I get that there's definitely a need for all the security and triple-redundancy that high end data centers provide. But I also think there's definitely a market for a less complex version that maybe doesn't have the kinds of security or redundancy that big operations have. Not zero redundancy or zero security, but a less involved version -- maybe less peering, less security, one generator instead of two, etc.

I work in SMB consulting and there's a certain number of clients who host their own systems in house but could benefit from putting them in a data center, but who don't quite want to pay the costs asociated with the standard model of data center. What they need is a rack with reliable power and cooling and better internet connectivity than they can get from a DSL line + Cable.

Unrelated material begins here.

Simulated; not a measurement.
{"step": "Si(CH3)(OC(CH3)(CHC(CH3)(O)))* → SiOC(CH3)(CHC(CH3)(O))* + CH3*", "face": "Ru(0001)", "about": "Part of a network of reactions for the thermal atomic layer deposition of Ru on itself. The slab was cut from the crystal at rev-vdW-DF2's lattice (a = 2.711, c = 4.276 Å), and is 6.4 Å thick, with its lowest 50% of atoms held. In rev-vdW-DF2's tests of this slab with Cl, CO and an adatom, a finer k-mesh than the energies' moved an energy of adsorption by up to 0.01 eV (0.5%), a wider cell (where the site was the same) by 0.01 eV (0.6%), and more held layers by 0.07 eV (3.3%), where the percentages are of those energies' mean size.", "method": "Plane-wave PAW DFT in our DFT code. rev-vdW-DF2 made the structures and vibrations, from starts that learned potentials proposed, and r²SCAN+rVV10, optB88-vdW and RPBE are single points on those structures. optB88-vdW is close kin to rev-vdW-DF2, so their agreement shows little, and RPBE has no dispersion, so it binds large fragments too weakly. A star marks what is adsorbed. Each fragment is alone in its cell on a clean face, where a film that grows is crowded and rough. Energies are electronic, with no zero-point energy unless they say so. The slab is Ru64, with its lowest 32 atoms held, in a cell of 1.02 nm² by 25 Å, with a dipole correction. Its k-mesh is 2×2 shifted for structures and 3×3 shifted for energies, which are extrapolated from a Gaussian smearing of 0.2 eV. Each energy had a search for lower electronic states. rev-vdW-DF2's also tested for a magnet, and the other methods have spin only where it found one. Reactants and products are each at their lowest found, and apart, from runs that aren't among those timed here. Atoms count as bonded within 1.22 times the sum of their covalent radii plus 0.1 Å, and hollows of different stacking aren't told apart.", "search": "The learned potential PET-MAD began 18 scans and 40 guesses with the bonds half made, and refined the lowest, which it also tried at 24 other places. Another learned potential climbed from 32 copies of the lowest tops. DFT tried 3 of the lowest paths, and a lower one may exist. Moves between sites and conformers are taken to be faster than the step. One calculator jumped between all these structures, which is the likely cause of any warning on its trajectory's energy.", "known_errors": ["Against 15 barriers of small molecules on Ru, Rh, Ir and NiAl, derived from measurements (three are those of functionals that match molecular beams, one of them RPBE), the mean absolute error was 0.41 eV (46% of the mean size) in rev-vdW-DF2, 0.50 (55%) in r²SCAN+rVV10, 0.35 (39%) in optB88-vdW and 0.16 (18%) in RPBE. On average rev-vdW-DF2 put the 7 from the gas 0.56 eV (77%) too low, the 5 splittings on the surface 0.29 eV (31%) too low and the 3 recombinations 0.28 eV (22%) too high. In rev-vdW-DF2, 29 differences between them of over 0.2 eV (0.87 on average) were 58% off, and 86% had the right sign. So rev-vdW-DF2 missed our pass mark (0.2 eV and 25%, with differences under 50% off and 85% right in sign). RPBE met it. Trends between faces are barely tested. No measured case had a halogen, a precursor or a large ligand, or was on Mo or a silicide.", "A random 162 steps were searched again on PET-MAD alone, about three times as hard and from another seed. In rev-vdW-DF2 its top was over 0.1 eV lower (about 14% of a typical barrier) in 24, and that much higher in 11. Only 10 of the lower ones were converged saddles that lead to the products, and those were at most 0.5 eV lower.", "As a test of the program alone, VASP made r²SCAN+rVV10 single points on the same structures for 83 steps of smaller fragments without spin. Its barriers differed from our DFT code's by a mean 0.003 eV (0.5% of their mean size), and by at most 0.01."], "outcome": "The top is a saddle that was converged on DFT's forces, with a negative curvature along its mode. DFT relaxations from its two sides gave the structures before and after it.", "top_above_the_reactants_eV": {"rev-vdW-DF2": 1.42, "r²SCAN+rVV10": 1.44, "optB88-vdW": 1.47, "RPBE": 1.7, "range": "0.28 eV, 19% of their mean size (0.05 eV without RPBE)"}, "reaction_energy_eV": {"rev-vdW-DF2": 0.34, "r²SCAN+rVV10": 0.35, "optB88-vdW": 0.49, "RPBE": 0.6, "range": "0.26 eV, 58% of their mean size (0.15 eV without RPBE)", "signs": "agree"}, "rates": {"about": "By transition-state theory, at kT/h over the highest in free energy of the top and the two sides, with no tunnelling, diffusion or count of equivalent paths. Where two fragments meet, a constant is per site, and is to be multiplied by both coverages. The adsorbate's atoms vibrate harmonically on a rigid slab, with imaginary modes and those under 50 cm⁻¹ raised to that, which understates the entropy of what is loosely bound.", "°C": [200, 300, 400], "forward": {"rev-vdW-DF2_zero_point_change_to_the_top_eV": -0.06, "rev-vdW-DF2_prefactor_over_the_top_at_300_°C_per_s": "3.9e+12", "log10_rate_constant_per_s": {"rev-vdW-DF2": [-1.9, 0.7, 2.5], "r²SCAN+rVV10": [-2.1, 0.5, 2.3], "optB88-vdW": [-2.5, 0.2, 2.1], "RPBE": [-4.9, -1.8, 0.3], "range": [3.0, 2.5, 2.2], "range_without_RPBE": [0.6, 0.5, 0.4]}}, "backward": {"rev-vdW-DF2_zero_point_change_to_the_top_eV": 0.02, "rev-vdW-DF2_prefactor_over_the_top_at_300_°C_per_s": "9.8e+12", "log10_rate_constant_per_s": {"rev-vdW-DF2": [1.3, 3.4, 4.8], "r²SCAN+rVV10": [1.1, 3.2, 4.7], "optB88-vdW": [2.3, 4.2, 5.5], "RPBE": [1.0, 3.1, 4.6], "range": [1.3, 1.1, 0.9], "range_without_RPBE": [1.2, 1.0, 0.8]}}}, "in_rev-vdW-DF2": {"apart": {"Si(CH3)(OC(CH3)(CHC(CH3)(O)))*": "Si to 3 Ru; O to 1 Ru (×2); C to 1 Ru (×2)", "CH3*": "C to 3 Ru", "SiOC(CH3)(CHC(CH3)(O))*": "C to 1 Ru (×2); O to 2 Ru; C to 2 Ru; Si to 3 Ru"}, "along_the_path": {"before": {"eV_against_the_top_on_the_structures_mesh": -1.37, "parting_C1–Si5_Å": 1.88, "bonded": "Si to 3 Ru; O to 1 Ru (×2); C to 1 Ru (×2)"}, "top": {"eV_against_the_top_on_the_structures_mesh": 0.0, "parting_C1–Si5_Å": 2.41, "bonded": "C to 1 Ru (×3); Si to 3 Ru; O to 1 Ru (×2)"}, "after": {"eV_against_the_top_on_the_structures_mesh": -0.45, "parting_C1–Si5_Å": 3.17, "bonded": "C to 3 Ru; H to 1 Ru (×2); Si to 3 Ru; O to 1 Ru (×2); C to 1 Ru (×2)"}}, "at_the_top": {"bonds_to_the_slab_Å": {"C1–Ru(s)": [2.27], "Si5–Ru(s)": [2.26, 2.34, 2.58], "O6–Ru(s)": [2.27], "C7–Ru(s)": [2.21], "C12–Ru(s)": [2.22], "O19–Ru(s)": [2.06]}, "own_bonds_Å": {"C1–Si5": 2.41, "Si5–O6": 1.73, "O6–C7": 1.5, "C7–C8": 1.52, "C7–C12": 1.5, "C12–C14": 1.42, "C14–C15": 1.5, "C14–O19": 1.32}, "bader_charge_e": -0.4, "bader_charges_e": {"C1": -0.33, "Si5": 1.3, "O6": -1.23, "C7": 0.21, "C8": 0.02, "C12": -0.12, "C14": 0.63, "C15": -0.0, "O19": -1.07}, "work_function_eV": {"clean": 5.3, "with_it": 4.29}, "d_band_centre_of_the_bonded_atoms_when_clean_eV": -1.46, "largest_move_of_a_slab_atom_Å": 0.2, "wavenumbers_cm-1": "222i 92 105 114 122 135 184 199 203 212 255 259 274 288 304 320 345 361 413 457 484 560 580 588 679 708 715 794 875 918 974 980 1003 1036 1151 1155 1180 1305 1335 1338 1352 1354 1383 1397 1420 1422 1440 2718 2736 2892 2892 2932 2963 2989 3014 3028 3038", "structure_Å": "C1 0.00 0.00 2.30; H2 0.72 0.00 3.14; H3 -0.30 1.07 2.20; H4 -0.90 -0.55 2.62; Si5 1.09 -2.07 1.74; O6 -0.22 -3.08 2.22; C7 0.02 -4.56 2.11; C8 0.95 -5.00 3.22; H9 0.53 -4.71 4.20; H10 1.95 -4.55 3.11; H11 1.06 -6.09 3.19; C12 -1.38 -5.09 2.19; H13 -2.10 -4.44 2.69; C14 -1.65 -6.48 2.26; C15 -2.94 -6.98 2.83; H16 -2.73 -7.49 3.79; H17 -3.69 -6.19 2.98; H18 -3.38 -7.79 2.19; O19 -0.72 -7.40 2.07; Ru(s) 0.70 -0.38 0.17; Ru(s) 2.25 -2.88 -0.02; Ru(s) -0.65 -2.82 0.00; Ru(s) 0.74 -5.10 0.09; Ru(s) -1.98 -5.18 0.05; Ru(s) -0.58 -7.51 0.02"}}, "run_times": ["a search for a fragment's poses with the learned potential PET-MAD (83 atoms): 896 s on 16 vCPUs (Intel Xeon).", "a search for a step's saddles with the learned potential PET-MAD (83 atoms): 764 s on 16 vCPUs (AMD EPYC).", "rev-vdW-DF2 search for a saddle and its ends in our DFT code, with the learned potential PET-MAD choosing the steps, 2 runs (83 atoms): 510 to 2,621 s each on 16 vCPUs (AMD EPYC, Intel Xeon).", "rev-vdW-DF2 relaxation of a slab in our DFT code (64 atoms): 29 s on 16 vCPUs (AMD EPYC).", "rev-vdW-DF2 single point on a slab in our DFT code, with a search for lower electronic states, 3 runs (64 to 83 atoms): 18 to 976 s each on 16 vCPUs (AMD EPYC, Intel Xeon).", "r²SCAN+rVV10 single point on a slab in our DFT code, with a search for lower electronic states, 2 runs (64 to 83 atoms): 115 to 166 s each on 16 vCPUs (AMD EPYC).", "optB88-vdW single point on a slab in our DFT code, with a search for lower electronic states, 2 runs (64 to 83 atoms): 35 to 73 s each on 16 vCPUs (AMD EPYC).", "RPBE single point on a slab in our DFT code, with a search for lower electronic states, 2 runs (64 to 83 atoms): 31 to 108 s each on 16 vCPUs (AMD EPYC, Intel Xeon).", "searches for saddles and their ends with a learned potential, and not DFT (83 atoms): 21 s on one shared H100.", "rev-vdW-DF2 force constants of an adsorbate by finite differences in our DFT code, 4 runs (83 atoms): 337 to 853 s each on 16 vCPUs (AMD EPYC, Intel Xeon)."]}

A "retail" data center might let them get their toes in the water and solve some short term problems without having to cross the Rubicon into "big time" datacenter use.

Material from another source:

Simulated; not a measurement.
{"formula": "Pt2B", "space_group": "Fddd", "property": "electric field gradients and quadrupole couplings", "method": {"name": "r²SCAN", "program": "our DFT code", "known_error": "In our tests on 74 crystals, 83 quadrupole couplings of various elements lay typically 10% from the measured ones, and within 25% four times in five, though small ones can be far off."}, "notes": ["The gradients are for atoms at rest. Vzz is the tensor's principal value of largest size. A coupling is the size of eQVzz/h, for the isotope's tabulated quadrupole moment Q (Stone, IAEA, INDC(NDS)-0833, 2021). The gradients are calculated with harder PAW data than usual, which can change the gradients at elements other than Pt by about a tenth.", "Spin–orbit coupling is left out, which can move the gradients at and beside Pt. In our tests it moved some heavy elements' by next to nothing, and Bi's in Bi₂Se₃ by over half.", "The gradient at Pt is what is left of large parts that cancel. In our repeats of gradients over 0.3 × 10²¹ V/m² that passed our other checks, our DFT code's and VASP's sizes differed by over a quarter at 3 of 36 sites of Pd and 12 of 55 of Pt."], "caution": "Some of these results are doubtful; see the notes after them.", "values": {"sites": {"B": {"Vzz_1e21_V_per_m2": -0.28, "asymmetry": 0.45, "isotope": "11B", "quadrupole_coupling_size_MHz": 0.272, "highest_NQR_line_MHz": 0.141}}}, "structure": {"origin_choice": 2, "cell": {"a": 6.693, "b": 8.708, "c": 10.797}, "sites": [["Pt", "32h", 0.0832, 0.3449, 0.0002], ["B", "16g", 0.125, 0.125, 0.3414]], "relaxed_in": "r²SCAN", "starting_structure": "a calculated one from the Alexandria database"}, "ground_state": {"method": "r²SCAN", "program": "our DFT code", "energy_above_hull_meV_per_atom": 16, "magnetic_order": "none"}, "notes_on_the_results": {"notes": ["By Löwdin's projections, Pt's d orbitals hold 8.84 electrons, and dxy + dx²−y² − (dxz + dyz)/2 − dz² is +0.05, with z along the axis of Vzz. These counts move charge from anions to cations, so they compare only between sites with like neighbours, and to about 0.03 electron. A positive imbalance makes Vzz more positive, but uneven p orbitals, which aren't counted, often outweigh it.", "At B, a coarser mesh of k-points may change the gradient by up to a quarter, or by 0.04 × 10²¹ V/m² where it is small.", "The remaining notes are on the crystal's structure and ground state.", "The crystal lies 16 meV per atom above another structure of this formula, one built by analogy with a form of Pd₂B, in space group Pnnm."]}, "run_times": {"this_property": ["Our DFT code, r²SCAN single point with electric field gradients (12 atoms, 1,215 k-points, 800 eV cutoff): 14 s on 16 vCPUs (AMD EPYC).", "Our DFT code, r²SCAN single point with electric field gradients (12 atoms, 576 k-points, 800 eV cutoff): 30 s on 4 vCPUs (AMD EPYC).", "Our DFT code, r²SCAN single point (12 atoms, 576 k-points): 24 s on 4 vCPUs (AMD EPYC).", "Together these used 7.3 vCPU-minutes."]}}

The most apt comparison I can make is Snap Fitness vs. Lifetime Fitness. Lifetime has more and better equipment, trainers, a pool, tennis, etc. But some people just want to lift weights and run on a treadmill.

Circuit City... (0)

Anonymous Coward | about 10 months ago | (#45428993)

...might be a great name that they could use.

What? Oh wait...

Desperation. (1)

0b1knob (927658) | about 10 months ago | (#45429123)

Sears grasps at new business schemes like a drowning man might grasp at straws. One story is that they will discard everything but their insurance business. Remember Sharp electronics? Outsourced EVERYTHING. Today nothing is left but a strawberry farm.

Data centers? They couldn't run a garage. (1)

swm (171547) | about 10 months ago | (#45429385)

I wonder if they will be any better at running data centers than they were at running auto centers.

We used to take our cars to Sears to get the oil changed.
Nothing complicated, just an oil change.

I'd say they succeeded in changing the oil about two thirds of the time.
But one third of the time, something would go off the rails, and we would go home without the oil change.
Eventually, I gave up going there.
Some time after that, they closed their auto centers.

Dying Company Grasping at Straws (2)

Virtucon (127420) | about 10 months ago | (#45429497)

Sad Really, Sears used to stand for something and unfortunately bad management and ineffective reaction to the marketplace has left them in the position of closing for good. I stopped shopping there permanently after a problem with an appliance, that had the service package and was still under warranty, wouldn't be serviced by them for weeks. They just couldn't get us an appointment. Much of what they sell you can get online from other vendors with better service and for better prices and that unfortunately will be the undoing of a lot of these chains so for me good riddance!

Re:Dying Company Grasping at Straws (1)

m00sh (2538182) | about 10 months ago | (#45429887)

Sad Really, Sears used to stand for something and unfortunately bad management and ineffective reaction to the marketplace has left them in the position of closing for good. I stopped shopping there permanently after a problem with an appliance, that had the service package and was still under warranty, wouldn't be serviced by them for weeks. They just couldn't get us an appointment. Much of what they sell you can get online from other vendors with better service and for better prices and that unfortunately will be the undoing of a lot of these chains so for me good riddance!

The only alternative for appliances are now Home Depot, Lowes or Best Buy. I doubt they are much better. There is no way any company is going to come running out to fix your appliance for a free warranty claim.

Sears has as good a price or better as Amazon on many products. Nothing beats placing the order and picking it up 20 minutes later at a local Sears or Kmart.

Amazon has gone heavily into data center business as well. It makes as much sense for Sears to do the same. Sears can attract the small local businesses who want IT services like mail, storage and custom apps without paying for an in-house IT and a local venue to go to if there is something wrong or if they want custom services.

sears? (0)

Anonymous Coward | about 10 months ago | (#45430119)

are they still around? I haven't seen any Sears store in a decade or so.